Peter Hitchens

A party split from top to toe

Peter Hitchens says that there will be no credible opposition while the Tory party remains an impossible coalition of irreconcilables with no feeling for old Britain

No power on earth can sustain an idea whose time has gone. Can we all please stop pretending that the Conservative party is worth saving or keeping, or that it can ever win another election? This delusion is an obstacle to the creation of a proper pro-British movement, neither bigoted nor politically correct, which is the only hope of ending the present one-party state. The continued existence of the Tory party as a bogeyman with which to frighten dissenters is one of the few things that holds together the equally bankrupt Labour party. Without it, the frequent Blairite cry of ‘If you don’t back me, the Thatcherites will return’ could no longer be used. The Conservative party, in all its shambling ineptitude and pathos, is also a major reason for the growth of the Liberal Democrats, grateful recipients of the anyone-but-the-Tories vote, which is cast for Charles Kennedy not because of what he is but because of what he is not.
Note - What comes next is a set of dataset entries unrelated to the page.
monoclinic NaSCN·2H₂O (C2/c); ML-r2SCAN+rVV10; E_form -0.8 eV per atom
tetragonal Ba₃SiO₅ (I4/mcm), substitutional Cl on the O site (Cl_O); ML-DD-RSH-CAM (remark: further charges may be stable); E(+1/0) - E_VBM 6.0 eV
Ti₃AlN₂ MAX phase, Alᵢ migration, path: the easiest; ML-r2SCAN on a learned potential's paths; migration barrier Em 0.3 eV
monoclinic BaCuTe₂ (P2₁/c); ML-r²SCAN; shear elastic modulus 14 GPa
rhombohedral La₁₀Sb₂RuN₇ (R3); ML-r²SCAN; bulk modulus B0 85 GPa
a-Se₅₄Si₂₈S₁₈; ML-r2SCAN+D3 (remark: a learned potential made the glass); ΔEf -0.4 eV per atom
Pnma CaMnO₃(010)/P2₁2₁2₁ BeO₂H₂(001); ML-r2SCAN+rVV10 (remark: this method failed a lab check); interface separation energy 1.7 J m-2
amorphous P83Y10Lu7 oxide; ML-r2SCAN with HSE06's shift (remark: a learned potential made the glass; this method failed a lab check); estimated band gap energy by the Tauc method 7.3 eV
LaSnZr [#140] by ML-DFT-r2SCAN → predicted band gap 0.00 eV
La3Zn8Zr [#156] by ML-DFT-r2SCAN → bulk modulus 71 GPa
CdRu2Y3 [#123], (111) surface plane by ML-DFT-r2SCAN → work function 3.33 eV
GeO5V [#15], neutral vanadium vacancy defect, V-rich chemical potentials by ML-DFT-r2SCAN → formation energy 12.01 eV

# Neural-network predictions for real and hypothetical materials

compound  space group  theory  static dielectric constant
Ca₂Ag₂IrO₆  No. 12  ML-r²SCANh  10.5
GdAs₆HSe₉S₂  No. 166  ML-r2SCAN  47.1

| Compound | Functional | Remark | Formation energy [eV/atom] |
|---|---|---|---|
| silicon zirconium boron oxide glass (Si0.55Zr0.3B0.15O1.925) | ML-r2SCAN+rVV10 | a learned potential made the glass | -3.1 |
| zirconium bismuth titanium oxide glass (Zr0.53Bi0.28Ti0.19O1.86) | ML-r2SCAN+rVV10 | a learned potential made the glass | -3.0 |
| P-Fe-B glass (36 at.% Fe and 24 at.% B, balance P) | ML-DFT-r2SCAN | a learned potential made the glass | -0.1 |
| amorphous N88Ti12 oxide | ML-r2SCAN+rVV10 | a learned potential made the glass | -1.3 |
| tin indium strontium oxide glass (Sn0.42In0.31Sr0.27O1.575) | ML-r2SCAN+rVV10 | a learned potential made the glass | -2.1 |
| silicon tungsten aluminum oxide glass (Si0.64W0.19Al0.17O2.105) | ML-r2SCAN+rVV10 | a learned potential made the glass | -2.8 |
| amorphous Ge19S69Te12 | ML-r2SCAN+rVV10 | a learned potential made the glass | -0.1 |
| tantalum hafnium indium oxide glass (Ta0.73Hf0.15In0.12O2.305) | ML-r2SCAN+rVV10 | a learned potential made the glass | -3.0 |
| tantalum lead oxide glass (Ta0.82Pb0.18O2.23) | ML-r2SCAN+rVV10 | a learned potential made the glass | -2.8 |
| amorphous Hf62Y23Al15 oxide | ML-r2SCAN+rVV10 | a learned potential made the glass | -3.7 |
| amorphous Ta59Zr36Y5 oxide | ML-r2SCAN+rVV10 | a learned potential made the glass | -3.3 |
| amorphous Te69H10N12O9 at 2.040 g/cm³ | ML-r2SCAN+rVV10 | a learned potential made the glass | 0.0 |
| amorphous Zn51Hf34In15 oxide | ML-r2SCAN+rVV10 | a learned potential made the glass | -2.5 |
| SrON glass (59.2 at.% Sr, 4.1 at.% O and 36.7 at.% N) | ML-r2SCAN+rVV10 | a learned potential made the glass | -1.0 |
| Al-La-O glass (cation ratio Al:La = 70:30) | ML-r2SCAN+rVV10 | a learned potential made the glass | -3.4 |
| tellurium aluminum tantalum tin oxide glass (Te0.62Al0.17Ta0.14Sn0.07O1.985) | ML-r2SCAN+rVV10 | a learned potential made the glass | -1.8 |
| S-Ge-Si glass (33 at.% Ge and 11 at.% Si, balance S) | ML-r2SCAN+rVV10 | a learned potential made the glass | -0.3 |
| amorphous B70Cr30 oxynitride with 74% N | ML-r2SCAN+rVV10 | a learned potential made the glass | -1.2 |
| Zr-H glass (21 at.% H, balance Zr, density 2.425 g/cm³) | ML-r2SCAN+rVV10 | a learned potential made the glass | -0.1 |
| hafnium silicon tantalum oxide glass (Hf0.7Si0.25Ta0.05O2.025) | ML-r2SCAN+rVV10 | a learned potential made the glass | -3.5 |
| Co-C-B glass (19 at.% C and 17 at.% B, balance Co) | ML-DFT-r2SCAN | a learned potential made the glass | 0.2 |
| tin indium silicon hafnium oxide glass (Sn0.69In0.18Si0.09Hf0.04O1.91) | ML-r2SCAN+rVV10 | a learned potential made the glass | -1.9 |
| amorphous Al62Zr32Si6 oxynitride with 50% N | ML-r2SCAN+rVV10 | a learned potential made the glass | -2.3 |
| amorphous Si52Sr26Y12Zr10 oxide | ML-r2SCAN+rVV10 | a learned potential made the glass | -3.3 |
| Co-Sr glass (24 at.% Sr, balance Co) | ML-DFT-r2SCAN | a learned potential made the glass | 0.1 |
| amorphous Hf41La35Si24 oxide | ML-r2SCAN+rVV10 | a learned potential made the glass | -3.6 |
| amorphous Zr82Ge11La7 oxide | ML-r2SCAN+rVV10 | a learned potential made the glass | -3.5 |
| aluminum tantalum scandium oxide glass (Al0.37Ta0.33Sc0.3O1.83) | ML-r2SCAN+rVV10 | a learned potential made the glass | -3.3 |
| amorphous Ge51Sb22Se17Te10 | ML-r2SCAN+rVV10 | a learned potential made the glass | 0.0 |
| barium niobium aluminum oxide glass (Ba0.62Nb0.32Al0.06O1.51) | ML-r2SCAN+rVV10 | a learned potential made the glass | -3.1 |
| tungsten zinc zirconium oxide glass (W0.48Zn0.33Zr0.19O2.15) | ML-r2SCAN+rVV10 | a learned potential made the glass | -2.4 |
| silicon zinc oxide glass (Si0.62Zn0.38O1.62) | ML-r2SCAN+rVV10 | a learned potential made the glass | -2.5 |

Learned estimates of DFT results for materials that may not exist.

Task: estimate the ML-HSE06 result for nitrogen replacing oxygen (N_{O}) in lanthanum stannate pyrochlore (remark: further charges may be stable).
Answer: E(0/1-) - E_VBM 2.21 eV

Q: What does ML-r2SCAN+rVV10 give for (Ti0.58Ge0.42)O2 glass (remark: a learned potential made the glass)?
A: The E is 84 GPa.

Q: What does ML-r2SCAN with HSE06 band edges give for SiGe(001) contacted by Zr2Ga (remark: this method failed a lab check)?
A: The n-SBH is 0.46 eV.

Q: What does ML-r2SCAN+rVV10 give for La2NiAgSn4 [P-4m2]?
A: The predicted bandgap energy is 0.00 eV.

Surrogate-model predictions (not simulated directly):

Nb4CsO5F (space group No. 38) by ML-HSE06 hybrid DFT -> estimated band-gap energy 0.0 eV
Ca4La2GeSe5 (space group C2/m) by ML-HSE06 hybrid DFT -> estimated band-gap energy 0.5 eV
Ca4Mg4Ru3H22 (space group P-43m) by ML-HSE06 hybrid DFT -> estimated band-gap energy 4.0 eV
MnHg2AgS4 (space group No. 121) by ML-HSE06 hybrid DFT -> estimated band-gap energy 0.0 eV
NiAg2F4 (space group No. 55) by ML-HSE06 hybrid DFT -> estimated band-gap energy 2.7 eV
C13H8F2N4S (space group C2/c) by ML-HSE06 hybrid DFT -> estimated band-gap energy 3.4 eV
Sr7PdNb24O72 (space group P1) by ML-HSE06 hybrid DFT -> estimated band-gap energy 2.6 eV
Ga3RuAu2O12 (space group P21/c) by ML-HSE06 hybrid DFT -> estimated band-gap energy 1.3 eV
Be2AsP (space group P212121) by ML-DD-RSH-CAM with spin-orbit coupling -> estimated band-gap energy 1.2 eV
boron iodide (BI3) (space group No. 176) by ML-HSE06 hybrid DFT -> estimated band-gap energy 3.5 eV
PbSiC2 (space group No. 33) by ML-HSE06 with spin-orbit coupling -> estimated band-gap energy 1.8 eV
Li2MnTiO4 (space group P4122) by ML-G0W0 with spin-orbit coupling -> estimated band-gap energy 3.0 eV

Learned estimates of DFT results for possibly hypothetical materials (not simulated directly)

Sb(0001) bonded to KBr(001) by ML-r²SCAN+rVV10 (remark: this method failed a lab check) -> work of separation 0.20 J m-2
Sb(0001) bonded to ZnWO₄(010) by ML-r²SCAN+rVV10 (remark: this method failed a lab check) -> work of separation 0.35 J m-2
Fe(110) bonded to TiN(001) by ML-r²SCAN+rVV10 (remark: this method failed a lab check) -> work of separation 2.73 J m-2
CuAu(101) bonded to B-ended TaB₂(0001) by ML-r²SCAN+rVV10 (remark: this method failed a lab check) -> work of separation 2.57 J m-2
Zn(0001) bonded to Sb₂O₃(100) by ML-r²SCAN+rVV10 (remark: this method failed a lab check) -> work of separation 0.30 J m-2
Rh(111) bonded to N-ended Ta₂N(0001) by ML-r²SCAN+rVV10 (remark: this method failed a lab check) -> work of separation 2.75 J m-2
Ir(111) bonded to RhSi(001) by ML-r²SCAN+rVV10 (remark: this method failed a lab check) -> work of separation 3.99 J m-2
Pb(111) bonded to NaTaO₃(120) by ML-r²SCAN+rVV10 (remark: this method failed a lab check) -> work of separation 0.28 J m-2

Machine-learning estimates for real and hypothetical materials (not simulated directly).

We ran ML-r²SCAN on La₃Rh₂Fe₃ intermetallic (P4/nmm, #129) and found that its unscreened plasma energy of free electrons is 2.34 eV.

We ran ML-r²SCAN+U on Fe₁₂Bi₂O₂₁ (iron bismuth oxide) (P2/c, #13) and found that its lead of parallel spins over the best other order is -252 meV per magnetic atom.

The Tories are an impossible coalition of irreconcilables. No coherent government programme could ever unite them, always assuming they were able to win an election. Euro-enthusiast and Eurosceptic cannot compromise without betraying their deepest beliefs, and should not be expected to do so. Supporters of marriage and supporters of the sexual revolution likewise can have no common ground. Supposedly conservative thinkers such as David Willetts cannot earn the praise of Polly Toynbee, as he recently did, without also attracting the loathing of the many who think that children should have the right to be looked after by their own mothers rather than watch them marched off into wage-slavery. Enthusiasts for mass immigration, on the grounds that it expands the workforce, cannot be reconciled with those who fear that immigration on this scale will damage a good and ancient culture.